THE STORYTaraji P. Henson is Mary, a hit woman working for an organized crime family in Boston, whose life is completely turned around when she meets a young boy whose path she crosses when a professional hit goes bad.

THE CAST Taraji P. Henson, Billy Brown, Danny Glover, Neal McDonough, Xander Berkeley & Margaret Avery

THE TEAMBabak Najafi (Director), John S. Newman, Christian Swegal & Steve Antin (Writers)​


​By Deann C.

​​Taraji P. Henson has established herself as a talented and capable leading lady. Performances in 2016 “Hidden Figures” as real life hero, Katherine G. Johnson, as well as her role of Cookie Lyon on Fox’s “Empire”, have certainly highlighted her abilities to represent strength, power and vulnerability in all of the right ways. In the role as Mary in “Proud Mary,” similar abilities are on display and she cements herself as entirely capable and as a result, is the best part of this film. When we first meet Mary in her element, executing on an ordered hit for an organized crime family headed by Danny Glover, we learn quickly that there is depth to her motives and this character.  

Unfortunately, fairly early on, it is also clear that the narrative structure of the script and editing choices were going to impact this films ability to be successful in the ways we would have hoped for given Henson’s involvement. In a rushed first sequence of events, we quickly establish that she has made a choice the she regrets, highlighted by a heavy sigh and lingering camera to make sure that we the audience got the message. We do and we did. Time passes and she is making choices that we somewhat understand, but that seem forced and unearned. 

Once she officially meets with the complication to her plans, Danny (played by Jahi Di’Allo), there is an artificiality to their connection. Then to make matter worse events unfold surrounding this relationship that is ludicrous and not in line with what you would expect from an individual in a profession that requires discipline and fortitude. It is almost to say that this onset of a sudden mothering instinct has completely shed her ability to act rationally. Through the first act, she continues to make decisions that are not justifiable or that the audience can in any way support or understand. Suddenly on a dime, some key plot points unfold that help us to understand why Mary is who she is. Attempts to show this tough as nails woman as a victim do not validate the prior actions. There is nothing in that unraveling of details that offsets what we have learned about the character thus far. I struggled to stay connected to the film from this point on because none of the events in the final act feel earned.
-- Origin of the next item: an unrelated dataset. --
CaO₄Tc (I4₁/a, #88); r²SCAN; volume: 13 Å³/atom
Al₂SiSnSr (P3m1, #156); r²SCAN; volume: 25 Å³/atom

The action scenes are passable, but there is nothing overly engaging.  Most of the action is gunfire and the body count that we are left with is in no way satisfying.
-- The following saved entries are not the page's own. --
With SevenNet-l3i5 (machine-learned potential), we obtain for NaLaSn₂O₆ (space group I4̄2m) a lowest q = 0 optical phonon frequency ν_opt (minus sign if imaginary) of -137.2 cm⁻¹.

Calculations on AgAl (space group Pmmn) with PBE yield a mean atomic volume of 17 Å³/atom. Measurements on AgAl (R-3m) find a volume of 17.18 Å³/atom (diffraction).

With PBEsol, we obtain for a two-dimensional (2D) nanosheet of SnO (tin monoxide) (+2% biaxial strain in its plane) an ionization energy of 5.4 eV.

With PET-OMAD-S (machine-learned potential), we obtain for Zr₄CN₃ (space group R3̄m) (+1.5% biaxial strain in the (10-10) plane) an elastic strain energy of 7.145 meV/atom and a ⟨σ∥⟩ (tension positive) of 6.304 GPa.

Calculations on TaWS₃Se (space group P3m1) with PBE+rVV10L yield a calculated electronic band gap of 0.0 eV.

With PBEsol, we obtain for Pb₃ZnSe₄ (space group P3m1) a mean atomic volume of 33 Å³/atom.

Calculations on WZ aluminum arsenide with PBE yield a single-crystal elastic constant C33 of 141.3 GPa, a single-crystal elastic constant C44 of 31.71 GPa, a Poisson's ratio (Voigt–Reuss–Hill average) of 0.259, a Vickers hardness (empirical model) of 5.827 GPa, a longitudinal sound speed in the polycrystalline material of 5.749 km/s and a polycrystalline shear wave velocity of 3.277 km/s. Experiment gives AlAs (F-43m) a longitudinal speed of sound of 5.7 km/s (approximate, derived from GaAs/AlAs superlattice line frequencies with elastic model, along growth axis, Raman folded acoustic phonons). Experiment gives AlAs (zincblende, F-43m) a Poisson's ratio of 0.3 and a Vickers hardness of 5 GPa.

Calculations on Al₃PAs₂ (space group P3m1) with HSE03 yield a calculated electronic band gap of 1.9 eV.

The additional cast struggles to bring the material to life. Danny Glover is not believable in the role as “the crime boss” and no real context is given as to what the nature of such “crime bossing” is. Like many elements of the film, it is left to assumption. The actor playing the character of, Danny, the young orphan, does a passable job with the material he has to work with, but unfortunately his arc and sudden jumps from vulnerable to completely rash are also a challenge to get behind. There are moments of lazy filmmaking like a hoodie that is needed happening to be on a rack in a suit store. There are simply too many convenient choices that, unfortunately, add to a low quality feel to a film that had a $15 million dollar budget. 
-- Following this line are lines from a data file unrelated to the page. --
First-principles data

La2ZnIrO6 (P21/c), (010) surface, 8.6 Å film
functional: r2SCAN
valence band maximum below the vacuum level: 4.7 eV

cubic RuPdAs (F-43m, no. 216), (110) surface plane, 8.1 Å slab
functional: PBEsol
computed electronic band gap: 0.0 eV

tetragonal Sc3Pd2Ni (P4/mmm, no. 123), neutral interstitial O atom, calculated in a cell of 24 atoms
functional: PBEsol+DMFT
largest paramagnetic-state d-shell local moment at long times: 0.062 μB
instantaneous d-shell moment (maximum over sites): 1.024 μB

rhombohedral HgIn4P4S (R3m, no. 160), (11-20) surface plane, 4.2 Å slab
functional: N12-SX
valence band maximum below the vacuum level: 5.8 eV

B2 TiCo (Pm-3m), Si substituting for Co, 1 in 16
functional: PBEsol
remark: doubtful
electronic density of states near the Fermi level (within about 0.4 eV): 1.103 states/eV per atom
spin polarization near the Fermi level: 7.30 %
total spin moment m_s of the cell: 9.867 μB
maximum local spin moment: 0.789 μB

rhombohedral ordered Cs0.25Rb0.75GdSe2 (R-3m, no. 166)
functional: r2SCAN
average volume per atom: 32 Å³ per atom

triclinic ordered CoPTe0.625Se0.375 (P1, no. 1)
functional: HSEsol
average volume per atom: 15 Å³ per atom

orthorhombic Tl2LiAgI2Cl2 (Pmm2, no. 25)
functional: vdW-DF-C09
hole effective mass (harmonic mean over directions): 0.518 m0

monoclinic Fe5Pt5Pd2 (C2/m, no. 12), (100) surface plane, 18.1 Å slab
functional: PBEsol
electronic density of states near the Fermi level (within about 0.2 eV): 0.873 states/eV per atom
spin polarization near the Fermi level: -42.72 %
maximum local spin moment: 3.128 μB

La2Cu2O5 (Pbam), Co substituting for Cu, 1 in 8
functional: PBEsol
electronic density of states near the Fermi level (within about 0.4 eV): 0.309 states/eV per atom
spin polarization near the Fermi level: -22.78 %
total spin moment m_s of the cell: 0.865 μB
maximum local spin moment: 0.742 μB

hexagonal Y4As3Te (P6_3/mmc, no. 194), Te-site Cl, substituted fraction x = 1/6
functional: HSE06
remark: doubtful: it includes the strain energy of another functional's geometry
substitution energy: 0.5 eV

tetragonal Li2MnSnSe4 (I-4, no. 82), neutral Sn vacancy, calculated in a cell of 32 atoms
functional: DD-r²SCANH
computed largest E_g near the Fermi energy: 0.893 eV
computed HOMO-LUMO gap: 0.745 eV
total spin moment m_s of the cell: 0.000 μB
maximum local spin moment: 4.319 μB
observed: undoped Li2MnSnSe4 (orthorhombic): band gap 2.03 eV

In summary, I would love to see Taraji P. Henson play a lead action lady in a move that is deserving of her talents. If you chose to see the film, see it to support her. Unfortunately while you do, you will be subjugated to some frustrating storytelling and filmmaking choices.


THE GOOD – Taraji P. Henson is an amazing talent and can hold her own as a powerful, yet complex lead action star.

THE BAD – The film around Henson is challenged in it execution to include writing, directing and supporting performances worthy of merit.